By adopting PI, your applicant pool expands to those with the right behavioral traits. Training employees becomes more efficient and less expensive.
Although unemployment in cities such as Tulsa and Oklahoma City are lower, the overall unemployment for Oklahoma is 5.0 percent as of December, 2016. Oklahoma’s job market is less diverse than Texas. Energy, including natural gas, petroleum/oil and wind energy are a significant driver of the economy. With a high number of companies concentrated in several sectors, employee turnover becomes more common. A higher salary and better benefits are readily available for Oklahoma’s top professions.

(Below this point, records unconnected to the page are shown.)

1. Si adatom on Fe2P-structured Pd2Si(0001) with mixed Pd–Si termination, non-reconstructed surface, lowest-γ termination: r²SCAN + transition-state theory with r²SCAN vibrations (remark: this method missed its lab check on pure metals' adatoms; the vibrations may not be converged with the k-points; the crystal distorts easily, so it may depend on the cell; may be far off, as the crystal is nearly unstable) log10 of the surface-defect hopping diffusivity in cm²/s at 300 °C -10.3, log10 of the surface mass-transport diffusivity δD (cm³/s) at 100 °C, stoichiometric crystal -32.0, log10 of the surface mass-transport diffusivity δD (cm³/s) at 300 °C, stoichiometric crystal -24.1, log10 of the surface mass-transport diffusivity δD (cm³/s) at 400 °C, stoichiometric crystal -22.0
2. TaSi2 [P6222], Si self-interstitial (Si_i): RPBE + transition-state theory with r²SCAN vibrations (remark: the same calculation in r2SCAN missed its lab check on diffusion in compounds) log10 of the basal-plane defect diffusion coefficient in cm²/s at 300 °C -5.8
3. Ni vacancy on Ni/Si-terminated δ-Ni2Si(101), non-reconstructed surface, lowest-γ termination: r²SCAN + transition-state theory with r²SCAN vibrations (remark: this method missed its lab check on pure metals' adatoms) log10 of the [010]-direction defect diffusion coefficient in cm²/s at 300 °C -9.3, log10 of the mass-transfer surface diffusivity δs·Ds in cm^3/s along [010] at 100 °C, stoichiometric composition -26.6, log10 of the mass-transfer surface diffusivity δs·Ds in cm^3/s along [010] at 300 °C, stoichiometric composition -20.7, log10 of the mass-transfer surface diffusivity δs·Ds in cm^3/s along [010] at 400 °C, stoichiometric composition -19.1
4. Cu3Al [Pmmn], Cu–vacancy pair on the Al sublattice, a < b setting: RPBE + transition-state theory with r²SCAN vibrations (remark: the same calculation in r2SCAN missed its lab check on diffusion in compounds; its lowest form is Cu vacancy plus 2 × Cu on Al's site) lg D of the migrating defect in the [100] direction (a axis), D in cm² s⁻¹, 300 °C -10.1
5. Si vacancy on Rh-terminated Pnma Rh2Si(100), non-reconstructed surface, lowest-γ termination: RPBE + transition-state theory with r²SCAN vibrations (remark: the same calculation in r2SCAN missed its lab check on pure metals' adatoms) log10 of the single-defect diffusivity transverse to [010] in cm² s⁻¹ at 300 °C -17.9, log10 of the surface diffusion coefficient for mass transport times layer thickness, δD_s in cm³/s, at 100 °C across [010] for the stoichiometric crystal -43.2, log10 of the surface diffusion coefficient for mass transport times layer thickness, δD_s in cm³/s, at 300 °C across [010] for the stoichiometric crystal -31.2, log10 of the surface diffusion coefficient for mass transport times layer thickness, δD_s in cm³/s, at 400 °C across [010] for the stoichiometric crystal -27.9
6. adsorbed Al atom on Al/Ru-terminated Ru2Al3(110) (Os2Al3 structure), ideal bulk termination: r²SCAN + transition-state theory with r²SCAN vibrations (remark: this method missed its lab check on pure metals' adatoms; this ideal face wouldn't be stable in equilibrium; uses lower magnetic states in which it wasn't relaxed) log10 of the [-110]-direction defect diffusion coefficient in cm²/s at 300 °C -11.5
7. Al vacancy on Al-terminated θ-CuAl2(211), non-reconstructed surface, lowest-γ termination: r²SCAN + transition-state theory with r²SCAN vibrations (remark: this method missed its lab check on pure metals' adatoms; this ideal face wouldn't be stable in equilibrium) log10 of the [-111]-direction defect diffusion coefficient in cm²/s at 300 °C -5.3, log10 of the mass-transfer surface diffusivity δs·Ds in cm^3/s along [-111] at 100 °C, stoichiometric composition -20.5, log10 of the mass-transfer surface diffusivity δs·Ds in cm^3/s along [-111] at 300 °C, stoichiometric composition -16.7, log10 of the mass-transfer surface diffusivity δs·Ds in cm^3/s along [-111] at 400 °C, stoichiometric composition -15.6
8. the Ir adatom on fcc Ir(331), ideal cut: RPBE + transition-state theory with r²SCAN vibrations (remark: the same calculation in r2SCAN missed its lab check) log10 of the single-defect diffusivity transverse to [-110] in cm² s⁻¹ at 300 °C -14.1, log10 of the surface mass-transport diffusion coefficient δD across [-110] in cm³/s at 100 °C -37.8, log10 of the surface mass-transport diffusion coefficient δD across [-110] in cm³/s at 300 °C -27.7, log10 of the surface mass-transport diffusion coefficient δD across [-110] in cm³/s at 400 °C -24.9
9. atomic aluminum adsorbed on the Al-terminated (101) surface of Al4Ca in the I4/mmm structure, non-reconstructed surface, lowest-γ termination: PBEsol + transition-state theory with r²SCAN vibrations (remark: the same calculation in r2SCAN missed its lab check on pure metals' adatoms; this ideal face wouldn't be stable in equilibrium) log10 of the [010]-direction defect diffusion coefficient in cm²/s at 300 °C -4.9
10. Al3Nb [I4/mmm], Al-site vacancy (VAl), Al3Ti-type structure: RPBE + transition-state theory with r²SCAN vibrations (remark: the same calculation in r2SCAN missed its lab check on diffusion in compounds) log10 of the basal-plane defect diffusion coefficient in cm²/s at 300 °C -9.4
11. Al adatom on the Al/Li-terminated (111) surface of Cu3Au-type Al3Li, top atoms rearranged into the most stable geometry found in the bulk-terminated surface cell: RPBE + transition-state theory with r²SCAN vibrations (remark: the same calculation in r2SCAN missed its lab check on pure metals' adatoms; its lowest form is Al on Li's site plus Li adatom; this form of the face wouldn't be stable in equilibrium) log10 of the [10-1]-direction defect diffusion coefficient in cm²/s at 300 °C -9.8, log10 of the mass-transfer surface diffusivity δs·Ds in cm^3/s along [10-1] at 100 °C, stoichiometric composition -26.9, log10 of the mass-transfer surface diffusivity δs·Ds in cm^3/s along [10-1] at 300 °C, stoichiometric composition -20.8, log10 of the mass-transfer surface diffusivity δs·Ds in cm^3/s along [10-1] at 400 °C, stoichiometric composition -19.1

Adopting The Predictive Index keeps employees engaged and expands responsibilities for those that are up to par. Understanding employee strengths and weaknesses lowers turnover and saves money in the long run.
Lower than both Oklahoma and Texas, Arkansas boasts an unemployment rate of just 3.9 percent, as of December 2016. In certain cities, such as Little Rock, that rate is even lower. in addition to high employment, Arkansas has a much lower migration rate. This creates a job market with a limited applicant pool.
The economy in Arkansas is dominated by Wal-Mart, Tyson Foods and agriculture conglomerates. Whether you are a large corporation or a small business, The Predictive Index aligns employee skills to business goals. For small companies, this means finding a valuable team member that can wear many hats. For a large corporation, it means hiring an employee and effectively promoting up the management chain.